The research of a California chemist was used as a basis for the finding.
WASHINGTON POST
WASHINGTON -- In a collision of 21st-century science and decades-old conspiracy theories, a research team that includes a former top FBI scientist is challenging the bullet analysis used by the government to conclude that Lee Harvey Oswald acted alone in assassinating President John F. Kennedy in 1963.
The "evidence used to rule out a second assassin is fundamentally flawed," concludes a new article in the Annals of Applied Statistics written by former FBI lab metallurgist William A. Tobin and Texas A & amp;M University researchers Cliff Spiegelman and William D. James.
The researchers' re-analysis involved new statistical calculations and a modern chemical analysis of the same batch of bullets Oswald is purported to have used. They reached no conclusion about whether more than one gunman was involved, but urged that authorities conduct a new and complete forensic re-analysis of the five bullet fragments left from the assassination 44 years ago.
"Given the significance and impact of the JFK assassination, it is scientifically desirable for the evidentiary fragments to be re-analyzed," the researchers said.
Tobin was the FBI lab's chief metallurgy expert for more than two decades. He analyzed metal evidence in major cases that included the 1995 Oklahoma City bombing and the explosion of TWA Flight 800 over Long Island in 1996.

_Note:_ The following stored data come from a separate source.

DFT (r2SCAN) predicts that YCo2Ga [Fm-3m] has a ΔEf of -0.13 eV/atom.

hybrid DFT (HSE06) predicts that 2H-WSeS has a calculated Eg of 1.67 eV. In experiments on WSeS (P3m1), the optical gap is 1.84 eV (film, 1 layer, photoluminescence band centre).

DFT-PBEsol gives a SrZr2N3(01-11) slab [P-3m1] a work function of 2.10 eV.

DFT (r2SCAN) predicts that BaAlSiO4F [P21/c] has a bulk modulus B of 66 GPa.

DFT (r2SCAN) gives Bi25VO40 [C2] an ε_STH − ε_VBM of 1.86 eV and a self-trapping energy of the hole polaron of 0.94 eV.

r2SCAN+rVV10 gives Cs2InAlTe4 [C2] a ΔEf of -0.94 eV/atom.

DFT (r2SCAN) predicts that a Na(211) slab [P42/mnm] has a surface energy per unit area of 0.24 J/m². Experimentally, Na (Im-3m) has a mean surface energy of 0.28 J/m².

r2SCAN+rVV10 predicts that a CaMgTe2(102) slab [I-42d] has an ionization potential of 5.68 eV.

DFT (r2SCAN) predicts that Al2Si6C7O [Pmc21] has a mean atomic volume of 10.5 Å3/atom.

DFT (r2SCAN) gives a CuZnScO3(01-12) slab [R3m] a surface energy per unit area of 1.40 J/m².

DFT (r2SCAN) predicts that Be2SnGe2As2Te [P-4m2] has a mean atomic volume of 22.7 Å3/atom.

DFT (r2SCAN) gives a Ru3GaAs2(101) slab [Pnma] (remark: on (101), C next to Ga and Ru, H to Ru) a r2SCAN energy of CH4 fragments coadsorbed on neighboring sites of -0.37 eV.

HSE06+D3 predicts that Mg2ScAl5Te5S6 [R-3m] has a calculated Eg^dir of 3.14 eV, a calculated Eg (with SOC) of 2.68 eV, a volumetric mass density of 3.78 g/cm3 and a formation energy with respect to competing phases of 42 meV atom⁻¹.

r2SCAN+rVV10 predicts that a CoTe3(001) slab [Pnnm] (no spin) has a surface energy per unit area of 0.52 J/m².

r2SCAN+rVV10 gives a CaHfGe2Se6(0001) slab [R3] a surface energy per unit area of 0.14 J/m².

DFT (r2SCAN) predicts that La5IrS4 [I4/m] has a mean atomic volume of 26.2 Å3/atom.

After retiring, he attracted national attention by questioning the FBI science used in prosecutions for decades to match bullets to crime suspects through their lead content. The questions he and other raised prompted a National Academy of Sciences review that in 2003 concluded the FBI's bullet lead analysis was flawed. The FBI agreed and generally ended the use of that type of analysis.
New guidelines used
Using new guidelines set forth by the National Academy of Sciences for proper bullet analysis, Tobin and his colleagues at Texas A & amp;M re-analyzed the bullet evidence used by the 1976 House Select Committee on Assassinations, which concluded that only one shooter, Oswald, fired the shots that killed Kennedy in Dallas.

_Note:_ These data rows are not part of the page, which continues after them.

DFT results

crystal & space group & theory & result \\
\hline
monoclinic SbCl5 (antimony(V) chloride) & No. 14 & r2SCAN+rVV10 & calculated minimum direct band gap with spin-orbit coupling 2.05 eV \\
Y2Pt2BiSb & Pm & DFT-r2SCAN & calculated band gap 0.00 eV \\
monoclinic I6Tl3Y & No. 5 & r2SCAN shifted to the HSE06 gap+SOC & static index of refraction (electronic only) 2.24; ion-clamped dielectric constant 5.01; optical constant n at 589 nm 2.40; optical birefringence (λ → ∞) 0.110; Δn(589 nm) 0.149; Abbe coefficient 9.3 \\
cubic Cl8PbSn3 & No. 221 & r2SCAN+rVV10 & mean atoms-in-molecules (AIM) basin volume for Pb 23.2 Å³; mean atoms-in-molecules (AIM) basin volume for Sn 22.0 Å³; mean atoms-in-molecules (AIM) basin volume for Cl 28.8 Å³ \\
tetragonal In2PPt8 & No. 123 & DFT-r2SCAN & 450 nm reflectance 61 %; 550 nm reflectance 63 %; 633 nm reflectance 65 %; 650 nm reflectance 65 % \\
Ce4CS3 & P2/c & DFT-r2SCAN & Ce 5d contribution to N(EF) in states per eV per Ce atom 0.50; Ce 4f contribution to N(EF) in states per eV per Ce atom 0.61; C 2p contribution to N(EF) in states per eV per C atom 0.065; S 3p contribution to N(EF) in states per eV per S atom 0.035 \\
trigonal HoO8P2Rb3 & No. 164 & DFT-r2SCAN & nearest-neighbour P–O distance 1.51 Å; nearest-neighbour Ho–O distance 2.23 Å; nearest-neighbour Rb–O distance 2.72 Å \\
rhombohedral B6O18SnSr7 & No. 148 & DFT-r2SCAN & effective mass of conduction electrons within the a–b plane 0.68 m0; electron effective mass me* along the c direction 0.66 m0 \\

The committee's finding was based in part on the research of now-deceased University of California-Irvine chemist Dr. Vincent P. Guinn. He used bullet lead analysis to conclude that the five bullet fragments recovered from the Kennedy assassination scene came from just two bullets, which were traced to the same batch of bullets Oswald owned.

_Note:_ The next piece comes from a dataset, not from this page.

When the (100) 180° DW in polar Pca21-phase ZrO2 (with the tetragonal pattern kept and the polar layers shifted by half a cell, strained across the polar axis by 0% along a and -3% along b) is calculated with r²SCAN+rVV10 (remark: not checked against measurements), the areal energy density of the domain wall is 499.4 mJ/m², the barrier for rigid one-step wall motion, O staying in its cation tetrahedron is 3.7 mJ/m², the polarization discontinuity across the wall, O retained in its cation tetrahedron is 120.8 μC cm⁻² and the excess thickness due to the domain wall is 10 pm.
We ran LDA on r²SCAN+rVV10 geometries on the (100) 180° DW in polar Pca21-phase HfO2 (with the tetragonal pattern kept and the polar layers in register, strained across the polar axis by 0% along a and +3% along b) (remark: not checked against measurements) and found that its areal energy density of the domain wall is 213.2 mJ/m² and its barrier for rigid one-step wall motion, O staying in its cation tetrahedron is 135.0 mJ/m².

To do their research, Tobin, Spiegelman and James said they bought the same brand and lot of bullets used by Oswald and analyzed their lead using the new standards. The bullets from that batch are still on the market as collectors' items.
They found that the scientific and statistical assumptions Guinn used -- and the government accepted at the time -- to conclude the fragments came from just two bullets fired from Oswald's gun were wrong.
"Matches of bullets within the same box of bullets are shown to be much more likely than indicated in the House Select Committee on Assassinations' testimony," the researchers wrote. "This finding means that the bullet fragments from the assassination that match could have come from three or more separate bullets.
"If the assassination fragments are derived from three or more separate bullets, then a second assassin is likely, as the additional bullet would not be attributable to the main suspect, Mr. Oswald," the researchers said.